ROCm 7.2 on AMD Strix Halo (gfx1151): guide, benchmarks, and MIOpen cache fix

---

## Summary

I got Kokoro-FastAPI running on **AMD Ryzen AI MAX+ 395 (Strix Halo)** with the **Radeon 8060S iGPU (gfx1151)** using ROCm 7.2. Sharing findings since the existing `docker/rocm/` setup targets ROCm 6.4 which doesn't support this GPU architecture.

**Result: ~10x speedup over CPU** — but only after solving a critical MIOpen kernel caching issue that causes 5-60 second delays on every request without the fix.

## Environment

| Component | Version |
|---|---|
| CPU / APU | AMD Ryzen AI MAX+ 395 (Strix Halo) |
| GPU | AMD Radeon 8060S iGPU (gfx1151), 32GB BAR on 96GB unified LPDDR5 |
| Host OS | Proxmox VE 9.x |
| Host kernel | **6.19.2-1-pve** (critical — older kernels lack gfx1151 support) |
| Guest OS | Ubuntu 24.04 LTS (unprivileged LXC with GPU passthrough) |
| ROCm | 7.2.0 |
| PyTorch | 2.10.0+rocm7.2.0 (from AMD's repo.radeon.com, **not** pytorch.org) |
| Kokoro-FastAPI | 0.2.4 |
| kokoro | 0.9.4 |

## Key Finding: `MIOPEN_FIND_MODE=2` is critical

MIOpen compiles optimized GPU kernels for each unique tensor shape.

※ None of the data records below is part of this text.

Relaxed point defects in AlTaO4 (C2/m)

Each is one defect in a periodic cell, named by the atoms that it adds and removes. Nearby atoms may have rearranged, and its site needn't be the most stable one. Unless it was free, the lattice is the bulk crystal's, which may come from another functional.

Ta in place of one O atom (Al16O63Ta17, charge +4, atomic moments summing to 0.8 μB), loosely relaxed in r2SCAN:
96
Lattice="1.9554 7.5567 -6.1536 1.9554 -7.5567 -6.1536 -10.176 0 -6.1407" pbc="T T T"
Al -4.463 -0.001 -16.595
O -6.228 -0.001 -16.14
Al -4.042 -2.093 -14.382
Al -4.041 2.092 -14.38
O -5.848 -1.869 -14.11
O -5.848 1.867 -14.111
Ta -6.454 -3.802 -13.978
O -0.541 -0.001 -14.042
Ta -6.454 3.801 -13.978
Ta -6.471 -0.001 -13.938
Ta -2.621 -0.001 -13.497
O -3.657 -1.44 -12.507
O 2.179 -0.001 -12.479
O -3.657 1.441 -12.508
O -6.6 -3.767 -12.18
O -6.6 3.765 -12.181
O -0.474 -1.97 -12.122
O -6.574 0 -12.144
O -0.473 1.968 -12.121
Ta -3.96 -5.665 -10.717
Ta 2.115 -0.001 -10.667
Ta -3.96 5.662 -10.717
O -4.449 -3.75 -10.63
Ta -3.961 -1.866 -10.611
Ta -3.961 1.864 -10.611
O -4.449 3.748 -10.63
O 1.615 -1.89 -10.459
O 1.615 1.888 -10.458
Al -6.459 -3.723 -10.404
O -4.488 -0.001 -10.422
Al -6.459 3.722 -10.405
Al -0.33 -1.897 -10.311
Al -6.447 -0.001 -10.349
Al -0.33 1.895 -10.311
O -6.048 -5.657 -10.11
O -8.25 -3.778 -10.051
O 0.005 -3.801 -10.061
O -6.05 -1.891 -10.134
O -2.173 -1.869 -10.085
O -8.249 -0.001 -10.074
O 0.047 -0.001 -10.123
O -6.05 1.889 -10.134
O -2.173 1.868 -10.086
O -8.25 3.777 -10.05
O 0.005 3.799 -10.061
O -6.048 5.655 -10.111
O -2.21 -5.655 -10.026
O -2.21 5.653 -10.026
O -4.11 -1.891 -8.481
O -4.11 1.89 -8.481
O 1.94 -3.792 -8.408
O -6.284 -3.717 -8.355
O -0.244 -1.868 -8.354
O -6.298 -0.001 -8.395
O 1.951 -0.001 -8.384
O -0.244 1.866 -8.354
O -6.284 3.716 -8.355
O 1.94 3.79 -8.408
O -0.323 -5.776 -8.306
O -4.168 -5.645 -8.341
O -4.169 5.642 -8.341
O -0.323 5.774 -8.306
Al -5.933 -1.856 -8.152
Al -5.933 1.854 -8.152
Al 0.143 -3.717 -8.127
Al 0.125 -0.001 -8.134
Al 0.143 3.716 -8.126
O -1.818 -3.728 -8.016
O -7.876 -1.894 -7.987
O -1.828 -0.001 -8.008
O -7.876 1.892 -7.986
O -1.818 3.727 -8.015
Ta -2.265 -5.579 -7.766
Ta -2.323 -1.86 -7.782
Ta -8.356 -0.001 -7.836
Ta -2.323 1.859 -7.782
Ta -2.265 5.578 -7.767
O 0.254 -3.786 -6.332
O -5.736 -1.807 -6.345
O 0.265 -0.001 -6.338
O -5.736 1.806 -6.345
O 0.255 3.784 -6.332
O -2.519 -1.88 -5.993
O -8.512 -0.001 -6.031
O -2.519 1.878 -5.993
Ta 0.126 -3.768 -4.529
Ta 0.133 -0.001 -4.542
Ta 0.126 3.766 -4.528
O -0.392 -1.884 -4.331
O -0.392 1.882 -4.331
Al -2.334 -1.873 -4.19
O -6.436 -0.001 -4.223
Al -2.334 1.871 -4.189
O -1.966 -0.001 -3.929
O 0.038 -0.001 -2.277
Al -1.691 -0.001 -1.972

Ta in place of one O atom (Al16O63Ta17, charge +6, atomic moments summing to 0.7 μB), loosely relaxed in r2SCAN:
96
Lattice="1.9554 7.5567 -6.1536 1.9554 -7.5567 -6.1536 -10.176 0 -6.1407" pbc="T T T"
Al -4.51 -0.001 -16.689
O -6.249 -0.001 -16.125
Al -3.913 -2.129 -14.265
Al -3.913 2.128 -14.265
O -5.724 -1.776 -14.052
O -0.29 -0.001 -14.15
O -5.724 1.774 -14.052
Ta -6.422 -3.766 -13.978
Ta -6.422 3.765 -13.978
Ta -6.557 -0.001 -13.915
Ta -2.092 -0.001 -12.923
O -3.576 -1.384 -12.506
O 2.186 -0.001 -12.507
O -3.576 1.384 -12.506
O -6.58 -3.765 -12.18
O -0.776 -1.552 -12.221
O -0.776 1.55 -12.221
O -6.579 3.763 -12.18
O -6.671 -0.001 -12.129
Ta -3.969 -5.688 -10.707
Ta 2.097 -0.001 -10.699
Ta -3.969 5.686 -10.707
O -4.487 -3.774 -10.597
Ta -4.01 -1.878 -10.598
O 1.521 -1.878 -10.584
Ta -4.01 1.876 -10.598
O 1.521 1.876 -10.584
O -4.488 3.773 -10.596
Al -6.46 -3.746 -10.392
Al -0.382 -1.865 -10.353
O -4.513 -0.001 -10.445
Al -0.382 1.863 -10.353
Al -6.46 3.745 -10.392
Al -6.474 -0.001 -10.347
O -0.01 -3.77 -10.107
O -6.07 -1.899 -10.129
O -2.215 -1.931 -10.071
O -8.271 -0.001 -10.079
O 0.005 -0.001 -10.115
O -6.07 1.897 -10.129
O -2.215 1.93 -10.071
O -0.01 3.768 -10.107
O -6.021 -5.734 -10.007
O -2.195 -5.606 -9.988
O -8.236 -3.852 -10.043
O -8.236 3.85 -10.043
O -2.195 5.605 -9.988
O -6.022 5.733 -10.007
O -4.137 -1.877 -8.49
O -4.137 1.875 -8.49
O 1.972 -3.692 -8.435
O -0.283 -1.866 -8.368
O -6.322 -0.001 -8.393
O 1.895 -0.001 -8.418
O -0.283 1.865 -8.368
O 1.972 3.69 -8.435
O -4.105 -5.813 -8.309
O -0.262 -5.721 -8.334
O -6.258 -3.722 -8.329
O -6.258 3.721 -8.329
O -0.261 5.72 -8.334
O -4.105 5.811 -8.309
Al 0.189 -3.661 -8.133
Al -5.956 -1.848 -8.137
Al 0.086 -0.001 -8.15
Al -5.956 1.846 -8.137
Al 0.189 3.659 -8.133
O -7.902 -1.917 -7.996
O -1.863 -0.001 -8.042
O -7.902 1.915 -7.995
Ta -2.185 -5.569 -7.884
O -1.836 -3.732 -7.877
Ta -8.386 -0.001 -7.883
O -1.835 3.731 -7.878
Ta -2.185 5.568 -7.884
Ta -2.353 -1.842 -7.78
Ta -2.353 1.841 -7.78
O 0.225 -0.001 -6.356
O 0.293 -3.78 -6.342
O -5.739 -1.837 -6.332
O -5.739 1.836 -6.332
O 0.294 3.779 -6.342
O -8.599 -0.001 -6.086
O -2.565 -1.837 -5.997
O -2.565 1.835 -5.997
Ta 0.115 -0.001 -4.56
Ta 0.14 -3.787 -4.541
Ta 0.14 3.784 -4.541
O -0.389 -1.905 -4.353
O -6.456 -0.001 -4.358
O -0.389 1.903 -4.353
Al -2.306 -1.891 -4.22
Al -2.306 1.89 -4.219
O -1.979 -0.001 -3.932
O 0.013 -0.001 -2.318
Al -1.709 -0.001 -1.997

Ta in place of one O atom (Al16O63Ta17, charge -2, atomic moments summing to 0.7 μB), loosely relaxed in r2SCAN:
96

In Kokoro, tensor shapes vary by **phoneme count** — every unique input length produces a different shape. Without caching, this means:

- **First request per unique phoneme length**: 5-60 seconds (MIOpen kernel search)
- **Subsequent requests at same length**: 0.3-5 seconds (cached)

The MIOpen cache persists to disk at `~/.config/miopen/` (~2.4MB for all lengths), but by default **each new process re-searches** instead of using the disk cache. Setting `MIOPEN_FIND_MODE=2` forces MIOpen to use the disk cache, eliminating the per-process penalty entirely.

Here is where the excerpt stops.